#### TEXT BLOCK
···
ML anomaly detection for log-volume drop detection and looking for real-world experiences (low_count, high count)

Hello dear Elastic Community,

I am new here. I'm building out log-source health monitoring across a multi-tenant ECE deployment and would love to hear how others have approached this with ML anomaly detection, especially around the tricky edge cases.

What I'm trying to solve

We already run an aggressive "log source is dead" rule (an Elasticsearch query rule that fires when a source drops below a fixed count over N minutes). That works as a terminal alarm, but it only catches a source once it's basically silent. What I actually want is the early indicator catching a source that's collapsing (e.g. from ~5M events/day down to a fraction of that) well before it hits the hard floor.

Current setup

  • Anomaly detection job on firewall log volume
  • Function: low_count (I only care about drops as the early warning; spikes are handled separately)
···
Answer these from the post on log-volume drop detection.
1. What kind of deployment is the log-source health monitoring being built across?
2. When does the "log source is dead" rule fire?
3. Which function does the anomaly detection job use?

#### THE DATA
···
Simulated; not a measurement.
{"formula": "Hf5MoIn2", "space_group": "I4/mmm", "property": "plasma frequency and Fermi velocity", "method": {"name": "r²SCAN", "program": "The DFT code and BoltzTraP2 26.3.1", "known_error": "In our tests on 28 metals, its plasma frequencies missed the measured ones by 13% in the median and were mostly too high, most of all in the magnets Fe and FeSn, at 1.7 and 2.6 times the measured."}, "notes": ["BoltzTraP2 interpolated the bands from 2065 irreducible k-points. The sums over the Fermi surface are at 300 K, without spin–orbit coupling. The plasma frequency is Drude's, unscreened. All electrons are taken to have one mean free path λ, which isn't calculated. Correlations that make electrons heavier are left out.", "These are the figures of the magnetic order that is given, and can change much with that order.", "The remaining notes are on the crystal's structure and ground state.", "r²SCAN can give a metal moments that are too large, or that the real one lacks, and can choose the wrong order."], "caution": "The crystal's structure or ground state is in some doubt; see the notes after the results.", "values": {"plasma_frequency_eV": 2.69, "rms_fermi_velocity_1e5_m_per_s": 3.03, "resistivity_times_mean_free_path_1e-16_ohm_m2": 22.3, "lowest_plasma_frequency_eV": 2.36, "highest_plasma_frequency_eV": 2.83, "resistivity_times_mean_free_path_along_best_axis_1e-16_ohm_m2": 20.4, "resistivity_times_mean_free_path_along_worst_axis_1e-16_ohm_m2": 27.4}, "structure": {"cell": {"a": 4.992, "c": 13.4}, "sites": [["Hf", "2a", 0, 0, 0], ["Hf", "8g", 0, 0.5, 0.117], ["Mo", "2b", 0, 0, 0.5], ["In", "4e", 0, 0, 0.2504]], "relaxed_in": "r²SCAN", "starting_structure": "a calculated one from the Alexandria database"}, "ground_state": {"method": "r²SCAN", "program": "dft", "energy_above_hull_meV_per_atom": 85, "magnetic_order": "antiferromagnetic", "kind_of_order_is_decided_in_this_method": false}, "notes_on_the_results": {"notes": ["The plasma frequency is 2.83 eV in the ab plane and 2.36 along c, with a root mean square of 2.69. On their own k-mesh, these sums have 0.63 states per eV and atom at the Fermi level.", "The resistivity times λ is 20.4 × 10⁻¹⁶ Ω m² in the ab plane and 27.4 along c, with a harmonic mean of 22.3.", "The remaining notes are on the crystal's structure and ground state.", "The magnetic order is undecided, since the lowest states are too close to rank with confidence."]}, "run_times": {"this_property": ["r²SCAN single point with band energies, 13 runs (16 atoms, 256 k-points, spin-polarised): from 2.8 min (bands at 115 k-points) to 15 min (bands at 516 k-points) on 16 vCPUs, summing to 2.0 h.", "BoltzTraP2, band interpolation and Boltzmann transport, 5 runs (16 atoms, 22 bands): from 4 s (52 irreducible k-points) to 26 s (2,065 irreducible k-points) on 4 vCPUs (AMD EPYC), summing to 49 s.", "Together these used 32 vCPU-hours."]}}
···
#### EXERCISE SOLUTION
1. A multi-tenant ECE deployment.
2. When a source drops below a fixed count over N minutes.
3. low_count.